信賴度標記: 🟢 法條明文 🟡 官方解釋 🟠 實務見解 🔴 存疑/待查
HR 快速摘要
注意風險
  • Issue appointment letters for all employees, even where not strictly required by statute (best practice and increasingly expected by courts)
  • Specify probation period clearly in the appointment letter: length, conditions for confirmation, extension provisions
  • Act before probation expires: either confirm, extend (with written notice), or terminate — failure to act may result in deemed confirmation
  • Probation termination: ensure termination is simpliciter (not stigmatic) to avoid the requirement for a full enquiry
主要法源
  • Indian Contract Act, 1872
  • Industrial Disputes Act, 1947 (until IR Code notified)
  • Industrial Employment (Standing Orders) Act, 1946 (IESO Act)
  • Industrial Employment (Standing Orders) Central Rules, 1946
  • Industrial Relations Code, 2020 (IR Code) — passed, notification pending
  • Occupational Safety, Health and Working Conditions Code, 2020 (OSH Code)
::::::
According to the text on appointment letters and probation, what may result from a failure to act before probation expires?

**Given data**
::::::
Relaxed structures: Mo3VS5Se3

In Mo3VS5Se3, every Mo atom was replaced by Ti, W or Re. Each began in the structure of Mo3VS5Se3, and the atoms and the lattice relaxed within its symmetry.

Ti3VS5Se3 (P3m1), held on the lattice of Mo3VS5Se3, spin-polarized, relaxed in PBE+D3(BJ) (GPAW):
{"group": "P3m1", "cell": {"a": 3.196, "c": 24.385}, "sites": [["S", "1a", 0, 0, 0.3151], ["S", "1a", 0, 0, 0.4409], ["S", "1a", 0, 0, 0.9428], ["S", "1c", "2/3", "1/3", 0.0603], ["S", "1c", "2/3", "1/3", 0.5571], ["Se", "1a", 0, 0, 0.8102], ["Se", "1c", "2/3", "1/3", 0.1932], ["Se", "1c", "2/3", "1/3", 0.6839], ["Ti", "1a", 0, 0, 0.121], ["Ti", "1c", "2/3", "1/3", 0.378], ["Ti", "1c", "2/3", "1/3", 0.8822], ["V", "1a", 0, 0, 0.6153]]}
::::::
**Written response**
Deemed confirmation.